Lillian Faderman has praised the introductory sections of the anthology as work of "outstanding scholarship"; what one also marvels at is their quite amazing blend of logic, fact, analysis and readability. Perhaps the two most luminous sections of the anthology are the Ancient Indian and the Medieval Perso-Urdu. The sanctity of companionate love, symbolised by the seven steps taken together in a Hindu marriage, for example, re-read by Vanita in the context of Rama and Sugriva's swearing on their friendship by walking around a fire that Hanuman lights and worships (from the Ramayana) is at once revolutionary and reasonable. Kidwai's unearthing of the story behind a tomb in a Delhi garden that contains the graves of a 16th Century Sufi poet Jamali and his little known but "beloved" disciple Kamali is a sparkling bit of information that sets history alight in our neighbourhood. The seriousness of such an archaeological academic endeavour must not be lost upon us, however; we ought to be suitably chastened to know that the official cover-up at the Jamali-Kamali site condemns Kamali as either unknown or the poet's nom de plume.
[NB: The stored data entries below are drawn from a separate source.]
Calculations on BeCa (Pmma) with DFT (LDA) yield a density of states N(E) averaged over approximately EF ± 0.4 eV of 0.790 states/eV per atom.

Calculations on Al4Ag3Zn5 (Cm) with PBEsol+D3(BJ) yield a density of states N(E) averaged over approximately EF ± 0.4 eV of 0.257 states/eV per atom.

Calculations on GaAgHf (P-6m2) with DFT-PBEsol yield a density of states N(E) averaged over approximately EF ± 0.4 eV of 0.552 states/eV per atom, a G_VRH of 63.29 GPa, an aggregate Young's modulus Y (VRH) of 163.5 GPa, a stiffness matrix element C11 of 230.9 GPa, a stiffness matrix element C12 of 90.73 GPa and a stiffness matrix element C13 of 92.48 GPa.

With DFT-r2SCAN, we obtain for Sc3ZrCu2 (P4/mmm) a density of states N(E) averaged over approximately EF ± 0.4 eV of 0.915 states/eV per atom and a largest normal-mode wavenumber at the simulation cell's Brillouin-zone center of 243.5 cm^-1.

With vdW-DF, we obtain for NbTiSi4 (P-1) a density of states N(E) averaged over approximately EF ± 0.4 eV of 0.424 states/eV per atom.

Calculations on GaAlTa2B2 (Pm) with DFT-r2SCAN yield a density of states N(E) averaged over approximately EF ± 0.4 eV of 0.330 states/eV per atom, a largest normal-mode wavenumber at the simulation cell's Brillouin-zone center of 824.6 cm^-1 and a mixing energy relative to TaAlB and TaGaB in the Cmcm structure of -4.468 meV per atom.

Calculations on NbTi2W6Ta3 (Immm) with DFT-r2SCAN yield a density of states N(E) averaged over approximately EF ± 0.4 eV of 0.923 states/eV per atom.

With optB88-vdW, we obtain for GaZnVHf (F222) a density of states N(E) averaged over approximately EF ± 0.4 eV of 0.728 states/eV per atom.

With DFT-r2SCAN, we obtain for La4Pt2SiGe5 (Fmm2) a density of states N(E) averaged over approximately EF ± 0.4 eV of 0.427 states/eV per atom, a largest normal-mode wavenumber at the simulation cell's Brillouin-zone center of 352.0 cm^-1 and a mixing energy relative to La2PtGe3 and La2PtSi3 in the Pmm2 structure of 0.303 meV per atom.

Calculations on Cu5Ni (C2/m) with DFT (LDA) yield a density of states N(E) averaged over approximately EF ± 0.4 eV of 0.452 states/eV per atom.

With r2SCAN+SOC, we obtain for Ni4Sn5Ge3 (P-43m) (+2.4% uniaxial strain along [001]) (remark: doubtful) a density of states N(E) averaged over approximately EF ± 0.4 eV of 0.351 states/eV per atom.

With DFT-PBEsol, we obtain for Al2AuAg (P4mm) a density of states N(E) averaged over approximately EF ± 0.4 eV of 0.267 states/eV per atom and a largest normal-mode wavenumber at the simulation cell's Brillouin-zone center of 317.2 cm^-1.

Here it is, then, staring us in the face: same-sex love not merely closeted but buried eternally in a nondescript tomb while the world — and his wife? — whizz by.

Such silencings are really the rocks upon which same-sex desire/love in India has repeatedly both stood and floundered, as this collection reveals. From the Kamasutra to the Puranas, the Baburnama to Ismat Chugtai, from the Ramayana to Vikram Seth through Bhupen Khakhar and Amrita Sher-Gil's letters, this anthology traces extraordinary tales of love and daring, of rebellion and resistance, of passionate erotics and tender caring. What renders it all almost unbearably poignant is its constant battle to be retrieved. Vanita and Kidwai have rendered same-sex love in India an amazing service, by not merely anthologising its representation but by concomitantly legitimising its academic dimensions. You may, perhaps, question whether a volume such as this has an inherent politics: the answer, of course, would clearly be a yes, a politics that presumably neither the editors nor its readers would seek to deny. In Same-Sex Love, the sexual that is political is historical, geographical, cultural and social as well; my advice would be to acquire it, if you haven't already.

Same-Sex Love in India, edited by Ruth Vanita and Saleem Kidwai, Macmillan India, 2001.